Interestingly, Gilgit-Baltistan was not invaded by Pakistan in 1947 in the conventional sense. Though the region was part of the erstwhile Maharaja’s kingdom,  it had been leased in 1935 for 60 years to the British for strategic reasons and accordingly administered by the government in Delhi through a British officer.

But crucially, just two weeks before Independence, the British returned the region to the J&K Maharaja after terminating the lease. So legally there is no doubt that the territory should have been transferred to India when the Instrument of Accession was signed in October 1947.    

Unfortunately, due to the action and inaction of two British officers posted in the region, it slipped into Pakistani hands.

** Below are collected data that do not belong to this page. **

Computed values

Task: estimate the HLE17 result for tetragonal AlGaAs₂O₈ in I-4m2.
Answer: mean electron effective mass 0.30 electron masses

Task: estimate the DFT-PBEsol result for orthorhombic MgNiO₂ in Pmmm.
Answer: mean electron effective mass 1.04 electron masses

Q: What does TASK give for tetragonal GaAl₄As₅ in I-4m2 (remark: doubtful)?
A: The mean electron effective mass is 0.32 electron masses.

Q: What does DFT-PBEsol give for tetragonal SrMgTi₂N₄ in P4mm (remark: doubtful)?
A: The mean electron effective mass is 0.23 electron masses.

Q: What does DFT-r2SCAN give for orthorhombic KNa₂H₂F in Amm2?
A: The mean electron effective mass is 0.74 electron masses.

Task: estimate the HLE16 result for tetragonal InGa₄P₂As₃ in I-4m2.
Answer: mean electron effective mass 0.07 electron masses

Q: What does r²SCAN+SOC give for tetragonal Na₂AlGaSe₄ in I-42m (remark: doubtful)?
A: The mean electron effective mass is 0.44 electron masses.

Q: What does optB88-vdW give for kesterite-type Li₂CuPS₄?
A: The mean electron effective mass is 1.28 electron masses.

Task: estimate the DFT-PBEsol result for monoclinic Mg₂Zn₂SnSiO₈ in C2/m.
Answer: mean electron effective mass 0.28 electron masses

Q: What does r²SCAN+D3(BJ) give for LaYO2BrI in Imm2 (remark: doubtful)?
A: The mean electron effective mass is 0.97 electron masses.

Task: estimate the DFT-r2SCAN result for trigonal Na₃ClF₂ in P-3m1.
Answer: mean electron effective mass 0.54 electron masses

Q: What does DFT-r2SCAN give for monoclinic CaGa₂S₂Te₂ in C2?
A: The mean electron effective mass is 0.53 electron masses.

Task: estimate the DFT-r2SCAN result for tetragonal Ba₂LaO₃F in P4/nmm.
Answer: mean electron effective mass 0.76 electron masses

Task: estimate the MVS result for monoclinic SrZnGa₂O₅ in C2.
Answer: mean electron effective mass 0.29 electron masses

Task: estimate the DFT-PBEsol result for triclinic Al₂In₂P₂AsSb in P1.
Answer: mean electron effective mass 0.10 electron masses

Q: What does DFT-PBEsol give for triclinic Cs₂ZrBr₃Cl₃ in P1?
A: The mean electron effective mass is 1.88 electron masses.

Task: estimate the DFT-r2SCAN result for cubic AgIn₂AlF₆ in Fm-3m.
Answer: mean electron effective mass 0.53 electron masses

Q: What does DFT-r2SCAN give for tetragonal ReAlSn in P4/nmm (remark: doubtful: the gap is so narrow that the bands may be inverted)?
A: The mean electron effective mass is 0.49 electron masses.

Q: What does DFT-PBEsol give for tetragonal Al₂AsSb in P-4m2?
A: The mean electron effective mass is 0.13 electron masses.

Q: What does rVV10 give for BiSb3S4Se2 in Cm (remark: doubtful: the gap is so narrow that the bands may be inverted)?
A: The mean electron effective mass is 0.24 electron masses.

Q: What does DFT-r2SCAN give for rhombohedral In₃GaAl₃P₇ in R3m?
A: The mean electron effective mass is 0.18 electron masses.

Task: estimate the DFT-r2SCAN result for trigonal Sn₃PtS₃Se₅ in P3m1.
Answer: mean electron effective mass 0.50 electron masses

Task: estimate the DFT-PBEsol result for orthorhombic Al₄GeHfO₁₀ in Amm2.
Answer: mean electron effective mass 0.51 electron masses

Q: What does DFT-r2SCAN give for orthorhombic InGaAlN₃ in Cmc2₁?
A: The mean electron effective mass is 0.19 electron masses.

One of these officers, Major WA Brown, raised the Pakistani flag on November 2, claiming that he and his fellow officer had chosen to be with Pakistan, though the Maharaja had acceded in favour of India! 

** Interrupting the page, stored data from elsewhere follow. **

Simulation summary

formula; symmetry; case; theory; remark; result
CHNH₂* → CHNH* + H* on Si-terminated HfSi(210) (b < c < a); -; -; RPBE//rev-vdW-DF2; -; barrier height from the adsorbed reactant to the transition state 1.45 eV
product complex of the gas-phase ligand exchange Ru(Me-amd)2(CO)2 + AlH3 → RuH(Me-amd)(CO)2 + AlH2(Me-amd); -; "singlet; Me-amd: N,N'-dimethylacetamidinate"; PBE0-D3(BJ)//ωB97X-D3(BJ); not checked against measurements; enthalpy relative to the separated reactants at 298 K -246.9 kJ/mol
amorphous mixed oxide of indium, gallium and zinc in the atomic proportions 1:3:6; -; "O atom (bonded to 1 Ga and 2 Zn; 2.96 Å from the defect) at an O vacancy holding one H (charge +1; as H on metal; the missing O was bonded to 1 Ga and 3 Zn; nearest metals Zn at 1.7 Å, Zn at 1.9 Å, Zn at 2.2 Å, Ga at 2.9 Å and Zn at 2.9 Å)"; LAK on r2SCAN geometries; "such values missed their lab check; a learned potential made the glass"; ¹⁷O NMR quadrupolar coupling parameter C_Q 5.15 MHz
NiAl; Pm-3m; Zr on Ni's site; RPBE; "not checked against measurements; may not be converged with the cell's size"; "relative formation energy of Zr (most stable site = 0) under extreme Ni-rich conditions, at which a native defect forms at no energy cost 2.61 eV; relative formation energy of Zr (most stable site = 0) under extreme Al-rich conditions, at which a native defect forms at no energy cost 0.80 eV; relative formation energy of Zr (most stable site = 0) at chemical potentials midway between the two limits 1.70 eV"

This was clearly patently illegal – but Pakistani troops and militias used this opportunity to quickly take over the region. There has been a decades’ long struggle by the people of Gilgit-Baltistan to voice opposition against Pakistan’s human rights violations in the region and the forceful demographic changes by the influx of Pakistanis. The latest move by Pakistan will only add another dark chapter to the long list of illegalities Islamabad has committed in this part of Indian territory.